Monday, May 01, 2006

Silverware



On Mondays and Thursdays I try to take my mother out to Bob Evans for lunch. My mother was born July 1, 1915. I am a late child. My mother has dementia, which is a polite way of saying she is senile, although she doesn't seem to have Alzheimer's, Parkinson's or any other specific cause for it.

She loses odd things. Today I watched her eat her meatloaf and mashed potatoes with a long-handled ice tea spoon. Sometimes the array of silverware baffles her (although she has never eaten with a knife--in fact, as far as I can tell she does not use a knife at all these days.) She sorts through her silverware, arranging and rearranging it. Moving it on to her napkin on the left side of her plate. A moment later, moving the fork to the right side and carefully inserting it between her iced tea and the plate, even though this means shoving it under the lip of the plate.
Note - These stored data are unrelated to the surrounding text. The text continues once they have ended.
Calculated properties

formula; space group; method; result; observed
Ba2YCu5S6; C2/m, monoclinic; r²SCAN shifted to the HSE06 gap; "refractive index extrapolated to infinite wavelength 2.59; electronic dielectric constant 6.72; optical constant n at 589 nm 2.83; optical anisotropy Δn in the long-wavelength limit 0.093; optical birefringence at 589 nm 0.098; direct absorption onset at α = 1 μm⁻¹ 2.42 eV"; -
TaVCo2Ge2; Pm, monoclinic; r²SCAN shifted to the HSE06 gap; "refractive index extrapolated to infinite wavelength 4.34; electronic dielectric constant 18.9; optical constant n at 589 nm 5.88; optical anisotropy Δn in the long-wavelength limit 0.023; optical birefringence at 589 nm 0.216; direct absorption onset at α = 1 μm⁻¹ 2.04 eV"; -
BaNd2Sc2O7; P42/mnm; r²SCAN shifted to the HSE06 gap; "refractive index extrapolated to infinite wavelength 2.01; electronic dielectric constant 4.05; optical constant n at 589 nm 2.05; optical anisotropy Δn in the long-wavelength limit 0.012; optical birefringence at 589 nm 0.012; Abbe coefficient 40"; -
RbNa(NH2)2; Pnma; r²SCAN+rVV10 shifted to the HSE06 gap; "refractive index extrapolated to infinite wavelength 1.62; electronic dielectric constant 2.61; optical constant n at 589 nm 1.64; optical anisotropy Δn in the long-wavelength limit 0.010; optical birefringence at 589 nm 0.014; Abbe coefficient 29"; -
Li2TeBr6; P-31m, trigonal; r²SCAN+rVV10 shifted to the HSE06 gap; "refractive index extrapolated to infinite wavelength 2.35; electronic dielectric constant 5.52; optical constant n at 589 nm 2.60; optical anisotropy Δn in the long-wavelength limit 0.066; optical birefringence at 589 nm 0.084; Abbe coefficient 5.6"; -
C13H7F4N; Pc, monoclinic; r²SCAN+rVV10 shifted to the HSE06 gap; "refractive index extrapolated to infinite wavelength 1.88; electronic dielectric constant 3.52; optical constant n at 589 nm 2.01; optical anisotropy Δn in the long-wavelength limit 0.161; optical birefringence at 589 nm 0.257; Abbe coefficient 7.0"; -
SiO2; P-1, triclinic; r²SCAN shifted to the HSE06 gap; "refractive index extrapolated to infinite wavelength 1.37; electronic dielectric constant 1.88; optical constant n at 589 nm 1.38; optical anisotropy Δn in the long-wavelength limit 0.002; optical birefringence at 589 nm 0.002; Abbe coefficient 88"; "SiO2 (amorphous): refractive index 1.46 (glass); SiO2 (phase not stated): electronic permittivity 2.3 (from n squared); SiO2 (quartz, P3121): size of the birefringence 0.0091 (single crystal, at 589 nm, positive uniaxial)"
Li3MnSiO4(CO3); P2_1/m, monoclinic; r²SCAN+U shifted to the HSE06 gap; "refractive index extrapolated to infinite wavelength 1.71; electronic dielectric constant 2.92; optical constant n at 589 nm 1.74; optical anisotropy Δn in the long-wavelength limit 0.093; optical birefringence at 589 nm 0.107; Abbe coefficient 33"; -
C10H15NO3; P2_1, monoclinic; r²SCAN+rVV10 shifted to the HSE06 gap; "refractive index extrapolated to infinite wavelength 1.64; electronic dielectric constant 2.69; optical constant n at 589 nm 1.66; optical anisotropy Δn in the long-wavelength limit 0.076; optical birefringence at 589 nm 0.082; Abbe coefficient 61"; -
CsPb2CeCl8; P2/m, monoclinic; r²SCAN+U shifted to the HSE06 gap; "refractive index extrapolated to infinite wavelength 1.73; electronic dielectric constant 2.99; optical constant n at 589 nm 1.76; optical anisotropy Δn in the long-wavelength limit 0.066; optical birefringence at 589 nm 0.071; Abbe coefficient 37"; -
CaO2; C2/c; r²SCAN shifted to the HSE06 gap; "refractive index extrapolated to infinite wavelength 1.74; electronic dielectric constant 3.02; optical constant n at 589 nm 1.76; optical anisotropy Δn in the long-wavelength limit 0.203; optical birefringence at 589 nm 0.217; Abbe coefficient 49"; CaO2 (tetragonal, I4/mmm): refractive index 1.895 (at 589 nm)
K4Tl3ScO8; R-3m, rhombohedral; r²SCAN shifted to the HSE06 gap; "refractive index extrapolated to infinite wavelength 2.05; electronic dielectric constant 4.22; optical constant n at 589 nm 2.15; optical anisotropy Δn in the long-wavelength limit 0.154; optical birefringence at 589 nm 0.187; direct absorption onset at α = 1 μm⁻¹ 2.92 eV"; -
LaNpO4(OH)2; P-1; r²SCAN shifted to the HSE06 gap + SOC; "refractive index extrapolated to infinite wavelength 1.96; electronic dielectric constant 3.84; optical constant n at 589 nm 2.02; optical anisotropy Δn in the long-wavelength limit 0.258; optical birefringence at 589 nm 0.283; Abbe coefficient 20"; -
Lu2ZnO4; Fd-3m, cubic; r²SCAN shifted to the HSE06 gap; "refractive index extrapolated to infinite wavelength 1.93; electronic dielectric constant 3.74; optical constant n at 589 nm 1.97; Abbe coefficient 39; direct absorption onset at α = 1 μm⁻¹ 4.21 eV; calculated E_onset − Eg 0.02 eV"; -
C12H32N2O9; C2, monoclinic; r²SCAN+rVV10 shifted to the HSE06 gap; "refractive index extrapolated to infinite wavelength 1.55; electronic dielectric constant 2.39; optical constant n at 589 nm 1.56; optical anisotropy Δn in the long-wavelength limit 0.038; optical birefringence at 589 nm 0.041; Abbe coefficient 74"; -
K3Tl(SeO3)2; P-3, trigonal; r²SCAN shifted to the HSE06 gap; "refractive index extrapolated to infinite wavelength 1.79; electronic dielectric constant 3.22; optical constant n at 589 nm 1.84; optical anisotropy Δn in the long-wavelength limit 0.109; optical birefringence at 589 nm 0.123; Abbe coefficient 25"; -
C8H13I2NO; P2_1, monoclinic; r²SCAN+rVV10 shifted to the HSE06 gap; "refractive index extrapolated to infinite wavelength 1.77; electronic dielectric constant 3.15; optical constant n at 589 nm 1.82; optical anisotropy Δn in the long-wavelength limit 0.278; optical birefringence at 589 nm 0.337; Abbe coefficient 19"; -
LuVO3; Pnma, orthorhombic; r²SCAN+U shifted to the HSE06 gap; "refractive index extrapolated to infinite wavelength 2.19; electronic dielectric constant 4.79; optical constant n at 589 nm 2.30; optical anisotropy Δn in the long-wavelength limit 0.086; optical birefringence at 589 nm 0.152; direct absorption onset at α = 1 μm⁻¹ 2.49 eV"; -
CsK2AgCl4; Cmcm; r²SCAN+rVV10 shifted to the HSE06 gap; "refractive index extrapolated to infinite wavelength 1.63; electronic dielectric constant 2.65; optical constant n at 589 nm 1.65; optical anisotropy Δn in the long-wavelength limit 0.021; optical birefringence at 589 nm 0.024; Abbe coefficient 42"; -
Na2SrMnCl6; R3, rhombohedral; r²SCAN+U+rVV10 shifted to the HSE06 gap; "refractive index extrapolated to infinite wavelength 1.67; electronic dielectric constant 2.78; optical constant n at 589 nm 1.69; optical anisotropy Δn in the long-wavelength limit 0.005; optical birefringence at 589 nm 0.005; Abbe coefficient 44"; -
Pr5C2Br8; P-1, triclinic; r²SCAN+rVV10 shifted to the HSE06 gap; "refractive index extrapolated to infinite wavelength 2.73; electronic dielectric constant 7.48; optical constant n at 589 nm 2.36; optical anisotropy Δn in the long-wavelength limit 0.593; optical birefringence at 589 nm 2.103; direct absorption onset at α = 1 μm⁻¹ 0.89 eV"; -
Na3Li2ReO6; C2/m; r²SCAN shifted to the HSE06 gap; "refractive index extrapolated to infinite wavelength 2.07; electronic dielectric constant 4.28; optical constant n at 589 nm 2.17; optical anisotropy Δn in the long-wavelength limit 0.051; optical birefringence at 589 nm 0.065; Abbe coefficient 14"; -
Ag(HF2)F2; Cmcm, orthorhombic; r²SCAN+rVV10 shifted to the HSE06 gap; "refractive index extrapolated to infinite wavelength 1.76; electronic dielectric constant 3.11; optical constant n at 589 nm 1.84; optical anisotropy Δn in the long-wavelength limit 0.509; optical birefringence at 589 nm 0.577; Abbe coefficient 12"; -
C17H10BrNO4; P2_1, monoclinic; r²SCAN+rVV10 shifted to the HSE06 gap; "refractive index extrapolated to infinite wavelength 1.83; electronic dielectric constant 3.35; optical constant n at 589 nm 1.89; optical anisotropy Δn in the long-wavelength limit 0.127; optical birefringence at 589 nm 0.155; Abbe coefficient 17"; -
NaIn2F7; Cmmm, orthorhombic; r²SCAN shifted to the HSE06 gap; "refractive index extrapolated to infinite wavelength 1.44; electronic dielectric constant 2.07; optical constant n at 589 nm 1.45; optical anisotropy Δn in the long-wavelength limit 0.009; optical birefringence at 589 nm 0.010; Abbe coefficient 73"; -
NaNi2RuO6; R3, rhombohedral; r²SCAN+U shifted to the HSE06 gap; "refractive index extrapolated to infinite wavelength 2.93; electronic dielectric constant 8.58; optical constant n at 589 nm 4.07; optical anisotropy Δn in the long-wavelength limit 0.238; optical birefringence at 589 nm 0.565; direct absorption onset at α = 1 μm⁻¹ 2.15 eV"; -
CaCrTeO6; P-31c, trigonal; r²SCAN shifted to the HSE06 gap; "refractive index extrapolated to infinite wavelength 1.98; electronic dielectric constant 3.92; optical constant n at 589 nm 2.05; optical anisotropy Δn in the long-wavelength limit 0.195; optical birefringence at 589 nm 0.255; Abbe coefficient 13"; -
KNaMnH9; Pnma, orthorhombic; r²SCAN shifted to the HSE06 gap; "refractive index extrapolated to infinite wavelength 1.76; electronic dielectric constant 3.10; optical constant n at 589 nm 1.79; optical anisotropy Δn in the long-wavelength limit 0.006; optical birefringence at 589 nm 0.006; Abbe coefficient 34"; -
RaCuFeCmO5; P4mm, tetragonal; r²SCAN+U shifted to the HSE06 gap; "refractive index extrapolated to infinite wavelength 2.23; electronic dielectric constant 4.99; optical constant n at 589 nm 2.36; optical anisotropy Δn in the long-wavelength limit 0.245; optical birefringence at 589 nm 0.355; direct absorption onset at α = 1 μm⁻¹ 2.84 eV"; -
C22H28CoN2O10; P-1, triclinic; r²SCAN+rVV10 shifted to the HSE06 gap; "refractive index extrapolated to infinite wavelength 1.71; electronic dielectric constant 2.91; optical constant n at 589 nm 1.75; optical anisotropy Δn in the long-wavelength limit 0.415; optical birefringence at 589 nm 0.465; Abbe coefficient 20"; -
PdCrSnO6; P42nm; r²SCAN shifted to the HSE06 gap; "refractive index extrapolated to infinite wavelength 2.69; electronic dielectric constant 7.23; optical constant n at 589 nm 3.11; optical anisotropy Δn in the long-wavelength limit 0.149; optical birefringence at 589 nm 0.302; direct absorption onset at α = 1 μm⁻¹ 2.33 eV"; -
K3NaS2; Ibam; r²SCAN+rVV10 shifted to the HSE06 gap; "refractive index extrapolated to infinite wavelength 1.82; electronic dielectric constant 3.29; optical constant n at 589 nm 1.89; optical anisotropy Δn in the long-wavelength limit 0.018; optical birefringence at 589 nm 0.020; Abbe coefficient 15"; -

Within N12, the (10-10) surface of AlAuNiZr (space group P-3m1) (film 7.4 angstroms in thickness) is found to have a calculated E_g of 0.00 eV.

AlRbS2 (space group C2/c) was studied in HSE06 hybrid DFT, where its lowest photon energy hν with α ≥ 10 μm⁻¹ equals 5.486 eV, its R at 589 nm equals 9.472 %, its optical constant n at 589 nm equals 1.889, its imaginary refractive index (589 nm) equals 0.000, its optical constant n at 193 nm equals 2.758 and its imaginary refractive index (193 nm) equals 0.606.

First-principles data

GGA-PBEsol run on (100) tetragonal AuCu₂Zn surface [I4/mmm], 7.5 Å thick film finished: computed E_gap = 0.0 eV
r²SCAN run on monoclinic Nb₂MoCrN₄ [Pm], neutral V_N (next to 3 Cr and 3 Nb), simulation box of 32 atoms finished: average outward displacement of the defect's nearest neighbors = 0.021 Å, largest host-atom relaxation distance = 0.079 Å
HISS run on (100) tetragonal CdHg₂Te₃ surface [I4̄m2], 9.2 Å thick film (remark: doubtful: it includes the strain energy of another functional's geometry) finished: surface energy γ = 0.2 J m-2
N12 run on inverse spinel nickel gallium oxide [Imma], F_O (next to 3 Ga and 1 Ni), substitution level 1/16 (remark: not the ground state; doubtful: it includes the strain energy of another functional's geometry) finished: substitution energy E_sub = 0.5 eV
HSEsol run on trigonal SnP₂O₆F₂ [P3̄], two-dimensional crystal, 1L finished: computed E_gap = 6.7 eV
rVV10 run on CoTe [P4/nmm], sheet, 4 layers finished: cleavage energy = 0.6 J m-2
r2SCAN+SOC run on RuPb2 [P4/mmm] finished: mean atomic volume = 24 Å3/atom
HSE run on layered LiCrO2 [R-3m], N substituting for O, 1 in 14 (remark: not the ground state; doubtful) finished: computed largest Eg near the Fermi energy = 2.162 eV
r²SCAN run on 2H-WTe2 [P63/mmc], Pt substituting for W, 1 in 8 (remark: doubtful: it includes the strain energy of another functional's geometry) finished: substitution energy E_sub = 1.2 eV
SCAN+rVV10 run on monoclinic Zr₆MoWN₁₂ [Cm] (remark: doubtful: it includes the strain energy of another functional's geometry) finished: energy of mixing ΔE_mix (reference states: Zr₃WN₆ and Zr₃MoN₆, both in space group Cmc21) = 0.060 meV atom⁻¹
LAK run on SrMg2H6 [P-31m] (remark: doubtful: it includes the strain energy of another functional's geometry) finished: formation energy per atom = -0.4 eV atom⁻¹
GGA-PBEsol run on HfPtS3Se, P substituting for Se in a sheet, 25% P finished: net spin magnetic moment per cell = 1 Bohr magnetons, largest on-site spin moment = 0.351 Bohr magnetons
r²SCAN run on trigonal Zr₆PdBi₂ [P31m], neutral V_Zr (14-fold site), simulation box of 27 atoms finished: largest host-atom relaxation distance = 0.194 Å
r2SCAN+SOC run on LaZrTe3 [C2/m], neutral Te vacancy (3-fold site), 30-atom cell, from the pure elements (remark: doubtful: it includes the strain energy of another functional's geometry) finished: formation energy = 3.7 eV
r2SCAN+SOC run on hexagonal Zr₂Ru₁₂Si₇ [P6̄], Na_Zr (18-fold site), substitution level 1/4 (remark: doubtful: it includes the strain energy of another functional's geometry) finished: substitution energy E_sub = 3.2 eV
r²SCAN run on monoclinic MgCu₂SiSSe₃ [Cm], Te_S, substitution level 1/4 finished: computed largest Eg near the Fermi energy = 1.226 eV, computed E_gap (HOMO-LUMO) = 1.226 eV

Calculated properties

## AlCl3 on hydroxylated m-HfO2(-111) (2.3 terminal OH, 2.3 bridging OH, 2.3 H2O per nm²), coverage 0.76 per nm², intact
r2SCAN+rVV10 in VASP results
remark: not checked against measurements; a bond of the surface opens
ΔE$_{ads}$ relative to ½ Al$_{2}$Cl$_{6}$(g): -2.30 eV

## electron-impact dissociative attachment of AlCl(OH2) gas forming Al(OH2) and Cl⁻
B2GP-PLYP-D3(BJ)//ωB97X-D3(BJ) results
remark: not checked against measurements; a structure keeps a stray imaginary mode
thermochemical threshold E$_{th}$(0 K): 1.62 eV

## amorphous TiO$_{2}$ with 4.1 OH/nm², Mo(CO)6 adsorbed, lateral cell area: 1.46 nm²
r2SCAN+rVV10 results
remark: one patch of a glass that a learned potential made
dipole moment change per cell upon adsorption (positive end outward = positive): 0.09 e Å
zero-point vibrational energy correction to E$_{ads}$: 0.02 eV
ΔS$_{ads}$^harm at 250 °C, 1 bar: -171 J/(mol K)

## wurtzite AlN with Sc on 25% of the cation sites, (0001) film at +1% biaxial strain, one quasi-random Al36Sc12N48 cell
r2SCAN+rVV10 results
remark: this method missed its lab check
k$_{t}$^2: 20.8 %

## a-InGaZnO$_{4}$ cooled at a rate of 3 × 10¹² K/s, O atom (neighbours Ga at 1.79 Å (which has 3 O), In at 2.11 Å (5 O), In at 2.29 Å (5 O); 2.33 Å from the defect) at an O vacancy holding one H (charge +1; as H on metal; the missing O was bonded to 2 In, 1 Ga and 1 Zn; nearest metals Ga at 1.6 Å, Zn at 2.0 Å, In at 2.2 Å, In at 2.6 Å and Zn at 3.3 Å)
r2SCAN meta-GGA results
remark: not checked against measurements; a learned potential made the glass; without the cell's charged background, about 0.2 eV higher per unit of positive charge; with the core hole its sign may differ
initial-state O 1s core-level binding energy shift relative to the O average in the defect-free film: -0.01 eV
initial-state ΔBE(O 1s) vs. the same atom without the defect: 0.64 eV

## dissociative electron attachment to gas-phase RhH(CO)$_{2}$ yielding Rh(CO)$_{2}$⁻ + H
B2GP-PLYP-D3(BJ)//ωB97X-D3(BJ) results
remark: not checked against measurements
thermochemical threshold E$_{th}$(0 K): 0.31 eV

## orthorhombic Tl$_{3}$Ca$_{7}$N$_{2}$ [Cmmm], r2SCAN-optimized geometry with lattice parameters c < a < b
r2SCAN meta-GGA results
ballistic conductance per unit area across the (111) plane: 0.398 ×10¹⁵ S/m²

## first transition state in the aqueous cleavage of the Sn-O bond of Sn(OH)3-OGa(OH)2(H2O) (a cluster model of an oxide of In, Ga, Zn or Sn, such as IGZO or ITO) by HF, 3 further explicit waters, etchant at 1 mol/L, a path on which the metal first binds the new group; at this point: Sn-F forms
B3LYP-D4/C-PCM results
distance between the central Sn and the leaving O: 2.128 angstrom
imaginary-mode frequency ν$_{i}$ (magnitude): 65 cm⁻¹
forming Sn–F bond distance: 3.303 angstrom
bond angle between the attacking and departing groups: 85 degrees

## N on O's site in amorphous In-Ga-Zn oxide (In:Ga:Zn = 2:1:3), at an O site originally bonded to Zn at 1.89 Å, In at 2.05 Å, In at 2.12 Å
HSE06 (relaxed in HSE06) results
remark: a learned potential made the glass; not checked against measurements, and a related check on crystals missed; one site in one model
U_eff: 0.44 eV

## hexagonal aluminum nitride [P6$_{3}$mc], knocked-on nitrogen atom, wurtzite, PKA bonded to 4 Al, 192-atom supercell at 0 K, recoil direction [0.45 -1 0.55 0.56], 32° from the direction to a bonded neighbor, impact parameter 1.0 Å with the Al atom 1.6 Å ahead, single trajectory at a PKA energy of 22.6 eV
r2SCAN meta-GGA results
remark: not checked against measurements
maximum potential energy along the trajectory relative to the perfect crystal: 18.91 eV

## amorphous In-Ga-Zn oxide (In:Ga:Zn = 1:1:4), Zn atom (bonded to 4 O at 1.92 to 2.09 Å), defect-free, quenched sample 1
HSE06 on r2SCAN geometries results
remark: such values missed their lab check; a learned potential made the glass
⁶⁷Zn quadrupole coupling C_Q (eQV_zz/h): 20.4 MHz

## hydroxylated m-ZrO$_{2}$(-111), bridging OH coverage 4.5 nm⁻², reaction O-H* + Ru(EtCp)2 → O-Ru(EtCp)* + EtCpH (Ru(EtCp)2 = bis(ethylcyclopentadienyl)ruthenium) at a full inhibitor layer of butylphosphonic acid (bound by BuPO3H2 + OH* → PC4H10O3* + H2O; 4.5 per nm²), less one molecule per cell,, 1.33 nm² slab cell, gas phase at 10 Pa
transition-state theory on HSE06-D3(BJ)//r2SCAN+rVV10 results
remark: not checked against measurements; from a constrained structure, not a true saddle; the final products' energy is unknown; the reference layer relaxed to a lower form; with estimated vibrations
log10(r$_{net}$ / s⁻¹) per site at 150 °C, competing reactions neglected: -57.7
log10(r$_{net}$ / s⁻¹) per site at 250 °C, competing reactions neglected: -47.1
log10(r$_{net}$ / s⁻¹) per site at 350 °C, competing reactions neglected: -39.8

## thermal ALD of Mo on Mo(110) using MoOF$_{4}$ and HCOOH, doses: 10 Pa for 2 s then 100 Pa for 10 s, with 5 s purges
a mean-field microkinetic model on RPBE//rev-vdW-DF2 (worse than guessing on published processes) results
remark: this model missed its lab check; saturation is unsure, as dense layers rebuild the surface; no growth of Mo; that may be false, as this functional puts deposition too far uphill
net Mo growth per cycle at 100 °C: 0.00 atoms/nm²
net Mo growth per cycle at 200 °C: 0.00 atoms/nm²
net Mo growth per cycle at 300 °C: 0.00 atoms/nm²
net Mo growth per cycle at 400 °C: 0.00 atoms/nm²

## interfacial Si dangling bond (O₂Si back-bonds) at the Si(001)/SiO$_{2}$ interface, structural model 2, 0.9 Å into the amorphous SiO2 from interface 1, total charge 0, reaction: Si-H → bare Si + H on a nearby anion
r2SCAN meta-GGA results
remark: one path at one site in one model; the same calculation in HSE06 missed its lab check
energy of the final state relative to the initial state: 2.61 eV

## InP [F-43m], in shear on (111) along [11-2], other stresses relaxed
GGA-PBEsol results
remark: the same calculation in r2SCAN missed its lab check
ideal shear strength (first maximum of the true stress): 3.98 GPa

## cubic boron nitride [F-43m], carbon-for-boron substitution, defect charge of -1
r2SCAN meta-GGA results
q$_{Bader}$(B) for one atom 2.7 Å from the defect center: 2.19 e
3-atom average of the B net atomic charge (Bader) at 3.1 Å from the defect center: 2.20 e
q$_{Bader}$(N) for one atom 3.6 Å from the defect center: -2.16 e
q$_{Bader}$(B) for one atom 4.1 Å from the defect center: 2.20 e
q$_{Bader}$(B) for one atom 4.5 Å from the defect center: 2.20 e

## reactant complex of the gas-phase oxidative addition Rh(acac) + SiH2Cl2 → Rh(SiH2Cl)(acac)Cl, triplet; acac: acetylacetonate
ωB97X-D3(BJ) results
remark: a ground state's spin is unsure
entropy minus the summed entropies of the isolated reactants, all at 1 bar and 298 K: -164.0 J/(mol K)

## amorphous oxide with a metal composition of In:Ga:Zn = 1:3:2, Ga atom (bonded to 4 O; 3.69 Å from the defect) at an O vacancy holding one H (charge -1; as H on metal; the missing O was bonded to 3 Ga; nearest metals Ga at 1.4 Å, In at 2.1 Å, Zn at 2.4 Å, Ga at 3.3 Å and Ga at 3.4 Å)
LAK on r2SCAN geometries results
remark: such values missed their lab check; a learned potential made the glass; metals trap two of the electrons, and in HSE06 such forms are almost never as stable as charge +1; the sign means little, as η is near 1
⁷¹Ga quadrupolar coupling constant C_Q: -9.8 MHz

## orthorhombic (Pca2_1) Hf$_{0.5}$Zr$_{0.5}$O$_{2}$(001) ferroelectric capacitor with Cu(111) electrodes at zero bias, 8 cation planes thick, ordered alloy, fcc Cu strained to fit the film, abrupt single-domain model, polarization counted from cubic fluorite, at the interface that the polarization points away from
r2SCAN+rVV10 results
remark: not checked against measurements
area-normalised count of contacts from film hafnium to electrode copper: 12.6 per nm²
length of the shortest contact between hafnium in the film and copper in the electrode: 2.98 angstrom
average Hf(film)–Cu(electrode) contact distance: 3.34 angstrom

## amorphous SiO2 with 4.1 OH per nm², reaction O-H* + Ru(tmm)(CO)3 → O-Ru(CO)3(tmm·H)* (Ru(tmm)(CO)3 = tricarbonyl(trimethylenemethane)ruthenium) at a full inhibitor layer of butanoic acid (bound by nPrCOOH + OH* → C4H7O2* + H2O; 3.4 per nm²), 1.45 nm² cell, gas at 10 Pa
transition-state theory on HSE06-D3(BJ)//r2SCAN+rVV10 results
remark: not checked against measurements; an unconfirmed saddle; one patch of a glass that a learned potential made; the product can fall back, so it assumes a further step that takes 1 s; the slab has a lower form; with estimated vibrations
log10(r$_{net}$ / s⁻¹) per site at 150 °C, competing reactions neglected: -27.6
log10(r$_{net}$ / s⁻¹) per site at 250 °C, competing reactions neglected: -25.0
log10(r$_{net}$ / s⁻¹) per site at 350 °C, competing reactions neglected: -23.3

## α-gallium nitride, complex of a boron-for-gallium substitution and the fluorine interstitial, charge -1, atom: F with 1 B at 1.37 Å, part of the defect
PBEsol ΔSCF on r2SCAN geometries results
remark: such values missed their lab check, which had only other elements
F 1s BE shift referenced to the fluorine-on-nitrogen defect with charge +2: -2.12 eV

## anatase cell of 12 TiO$_{2}$ units in which dysprosium replaces 2 of the titanium atoms and 1 oxygen atom is missing, stress-free P1 structure, lowest-energy arrangement identified, parent anatase axes, a ≤ b
PBEsol on r2SCAN+rVV10 geometries results
remark: not checked against measurements; the anatase cell is partly reconstructed
average Born effective charge of O along the a axis: -2.80 e
average Z*$_{bb}$(O): -2.62 e
mean cc component of the Born effective charge tensor of O: -2.79 e

## BuPO3H2 adsorbed on bare TiN(100), coverage 0.56 per nm², reacted: split into C4H10PO3 (on Ti) and H (on Ti), 1 O-H bond opened
r2SCAN+rVV10 results
remark: this method missed its lab check; other products may be lower
energy change on reactive adsorption of the gas-phase molecule (negative if exothermic): -3.46 eV

## Ru(0001), with a quarter layer of O in hcp hollows (2×2), Cl atom (bonded to Si, and to Ru of the surface) of intact adsorbed SiCl2, coverage 0.99 per nm²
RPBE ΔSCF on r2SCAN+rVV10 geometries results
remark: its lab check passed, but had no case like this; a bond of the surface opens
E$_{B}$(Cl 2p3/2) (E$_{F}$ = 0, calibrated to one experimental line): 198.80 eV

She is sorting. Sorting. Sorting. Making sense, I think.

5 Comments:

Anonymous Anonymous said...

Bob Evans with a parent/grandparent is one of those things...

This reminded me of an awesome New York Times article I read way back:

* * *

The goal at every Bob Evans restaurant is to be the same as every other Bob Evans restaurant. ''We want to make sure the experience someone has in New Martinsville is the same as the one they'd have in Orlando, St. Louis or Baltimore,'' said Tammy Roberts Myers, the P.R. director at the Bob Evans headquarters in Columbus, Ohio. The company's guiding principle is simple: consistency, in everything from ambience to the distance between tables to the arrangement of food on your plate.

''Going out to eat is risky,'' said Steve Govey, the Bob Evans regional manager for the Ohio Valley. ''You never know what you're going to get. But at Bob Evans, that's not true. Our strategy is being completely predictable, something people know they can count on.''

http://home.earthlink.net/~rskloot/Baristas.htm

* * *

I'm wondering, if you're literally losing your mind, if Bob Evans isn't comforting in some way...because it's always the same?

May 01, 2006 6:07 PM  
Blogger Maureen McHugh said...

It might be, Austin. In our case, it's the same Bob Evans every time. I know most of the waitresses and they know mom and they understand about her and take really fine care of her. She lives in an assisted living place and about a month ago the ladies from the assisted living went to Bob Evans on an official outing. Rosie, the waitress, explained that my mom like the chicken pot pie and hot tea.

The next time Rosie was my waitress, she was tipped a bit high.

May 03, 2006 8:49 AM  
Blogger mary grimm said...

I was a late baby, too, although my mother was a little older than yours (born 1911) and I'm probably a little older than you.
Your mother looks lovely--I love how she is sitting up so straight, and her puckish, closed-lips smile.

May 03, 2006 11:24 AM  
Blogger alannajoy said...

Well, someone has to make sense of it all... Glad she is trying.

alannajoy

May 04, 2006 10:55 AM  
Blogger Karen Sandstrom said...

Lucette is right, the picture is wonderful. Your mother looks content to be there, perplexing utensils or not.